Thomas retired in February 2011 after 30 years as Administrator of the 580-acre Prospect Park and 23 years as the founding President of the Prospect Park Alliance. She was responsible for the ongoing operation of the park and its multimillion-dollar restoration.
She will start at New Yorkers for Parks in early March.
“Not only is Tupper a leading expert on park management and policy, but she’s also a revered figure within the parks community – both in New York and across the country,” said Edward C. Wallace, Chairman of New Yorkers for Parks. “As a new administration takes office with a focus on equity, she’ll ensure that New Yorkers for Parks continues to provide a valuable, and trusted, voice on behalf of neighborhood parks in every corner of the city.”
“New Yorkers for Parks plays a critical role, both in helping to inform park policy through research, but also as an advocate on behalf of park users across the city,” Thomas said. “More than nearly any other city service, parks lie at the heart of neighborhood life in New York City. That fact has helped guide my career, and it crystallized why, with the de Blasio Administration poised to focus on neighborhood parks, I decided to come out of retirement to join the city’s leading independent park research and advocacy organization.”
Community outreach and participation was a centerpiece of Thomas’ work at the Alliance. In the mid-1990s, she formed the Alliance’s Community Committee, which continues to meet monthly and comprises more than 50 local organizations, including community boards and elected officials surrounding the park. The Committee has served as a model for other public-private park organizations across the country.
Prior to Thomas’ retirement from the Alliance, The New York Times noted in 2010 that she “has become a Brooklyn institution and is widely seen as the park’s indefatigable savior.”
“Few are the public servants who deserve credit for personally improving the quality of life for millions of New Yorkers,” The New York Daily News wrote in a 2010 editorial. “Tupper Thomas is one of them.”

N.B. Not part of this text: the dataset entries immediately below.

CCHCHCCHCHC(ads) on Rh(211)
functional: r²SCAN+rVV10//rev-vdW-DF2
remark: the same calculation in rev-vdW-DF2 missed its lab check; the slab's lower magnetic state isn't used
ΔEf [CH4(g)/H2(g) reference]: 6.54 eV

elementary step Si2H6* → SiH3SiH2* + H* on Si-covered Mo(110) with 10.7 preadsorbed Si atoms per nm², slab area 1.12 × 10⁻¹⁴ cm² per cell
functional: harmonic transition-state theory on rev-vdW-DF2
remark: this method missed its lab check on clean surfaces' barriers
log10 of the forward rate coefficient in s⁻¹ at 200 °C: 10.6
log10 of the forward rate coefficient in s⁻¹ at 300 °C: 10.8
log10 of the forward rate coefficient in s⁻¹ at 400 °C: 11.0
log10(k_rev/s⁻¹) at 300 °C, per site at unit coverages: 2.0
log₁₀ of the surface reaction probability per collision from the gas phase at 300 °C: -1.1

CO2 on H-terminated 4H-SiC(0001), all top-layer Si dangling bonds capped by H, molecular adsorption, coverage 1.02 nm⁻²
functional: r²SCAN+rVV10
nearest nonbonded approach of adsorbate C to surface H: 2.86 Å
maximum change in C–O bond length upon adsorption: 0.001 Å

a-InGaZnO4 (6.9 OH/nm²), N atom (in C8H25N4Zr; bonded to 2 C and Zr; one of 2 alike) of reacted Zr(NMe2)4 (turned into C8H25N4Zr (with H from the slab, on Ga and O)), 0.86 nm⁻² coverage
functional: r²SCAN ΔSCF on r²SCAN+rVV10 geometries
remark: its lab check passed, but had no case like this; one small patch, and a learned potential made the glass; the surface is metastable, as it has a lower form; other products may be lower
BE(N 1s) relative to E_vac of the surface prior to adsorption (single-line experimental calibration): 402.26 eV

bare MgO(100), O atom (bonded to C, and to Mg of the surface; accepting an H bond from O) of intact adsorbed acetylacetone (enol), coverage 0.71 per nm²
functional: PBEsol ΔSCF on r²SCAN+rVV10 geometries
remark: not checked against measurements; at best metastable, as a reacted form is lower; less sure, as electrons probably drifted into a level that the hole pulls down
O 1s core-level shift vs. C-bonded O in gaseous Hacac: -0.21 eV

pristine p(2×2)-reconstructed Si(100) with buckled dimers, C atom (bonded to 3 H and O) of intact adsorbed SiMe3(OMe), 0.85 nm⁻² coverage
functional: HSE06 ΔSCF on r²SCAN+rVV10 geometries
remark: its lab check passed, but had no case like this; at best metastable, as a reacted form is lower; less sure, as electrons probably drifted into a level that the hole pulls down
BE(C 1s) relative to E_vac of the surface prior to adsorption (single-line experimental calibration): 292.06 eV

originally bare GaN(10-10) in which 2.0 N per nm² were replaced by 3 Cl apiece, reaction N(surface) + 3/2 Cl2(g) → 3 Cl(surface) + 1/2 N2(g), periodic surface cell, 0.99 nm² in area
functional: rev-vdW-DF2//r²SCAN+rVV10
remark: not checked against measurements
ΔEr averaged over coverage from 0 to this value: -5.65 eV

alpha-quartz SiO2 (P3221), As on O's site
functional: DD-RSH-CAM
remark: the carriers may be the host's own; a charge may not be stable; the host's gap may be too wide; this method missed its lab check
trap level Et − Ev (4+/3+): 2.48 eV
trap depth Ec − Et (4+/3+): 8.45 eV

β-Si3N4(0001) with 6.0 NH2 and 6.0 NH per nm², reaction N-H* + SiH(NMe2)3 → N-SiH(NMe2)2* + HNMe2 (first ligand exchange), 1.50 nm² cell
functional: ωB97M-V//r²SCAN+rVV10
remark: not checked against measurements
pre-reaction adsorption energy, negative when bound: -0.66 eV
E(separated products) − E(separated reactants): -0.55 eV
reaction energy from separated reactants to adsorbed products, before desorption: -0.94 eV
energy of desorption of the gaseous product: 0.39 eV

In3AlAs4 (P-43m), W on Al's site, an ordered alloy
functional: r²SCAN+rVV10 with HSE06 band edges
remark: spin-orbit coupling matters here, and is left out; less sure for a partly filled d or f shell; a charge may not be stable
trap level Et − Ev (2+/+): 0.02 eV
trap depth Ec − Et (2+/+): 1.02 eV

CCCCC adsorbed on the Si-terminated CoSi2(111) surface
functional: RPBE//rev-vdW-DF2
remark: the same calculation in rev-vdW-DF2 missed its lab check; the surface itself rearranges
ΔEf [CH4(g)/H2(g) reference]: 11.00 eV

slab model of the orthorhombic Pca21 ZrO2 (001) surface (free-standing, 6 cation layers), polar axis: c, biaxial strain: -1.5%, adsorbates per 26 Å² cell: 1 OH⁻ (positive face) + 1 H⁺ (negative face)
functional: one-shot HSE06 on r²SCAN+rVV10 orbitals and geometries
remark: not checked against measurements; rough, as the bare film leaves this phase
E_ads per charge pair put on the faces of the bare film by taking up H2O (negative if favourable): -0.721 eV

During her time at the Alliance, annual park usership increased from 1.7 million to more than 10 million. She oversaw several significant restoration projects within the park, including the Ravine and Carousel, and helped springboard fundraising for the Lakeside restoration project.
For the past 14 years Thomas has served as a board member of the City Parks Alliance, the leading independent national organization that advocates for urban parks. She was a founding member of the group in 2000 and served as its Co-Chair for seven years. She has received numerous awards, including the American Society of Landscape Architects' LaGasse Award, and has been a guest speaker for parks groups throughout the United States and abroad.
Thomas holds a Master’s degree in Urban Planning from Pratt Institute and a BA from Goucher College.
She takes over for Holly Leicht, who left New Yorkers for Parks in January to serve as the U.S. Department of Housing and Urban Development’s Regional Administrator for the New York/New Jersey region.
“In a field of very distinguished candidates to replace Holly Leicht, Tupper stood apart," Wallace said. "It is a tribute to Holly and the entire NY4P staff that someone of Tupper's stature would come out of retirement to lead New Yorkers for Parks.”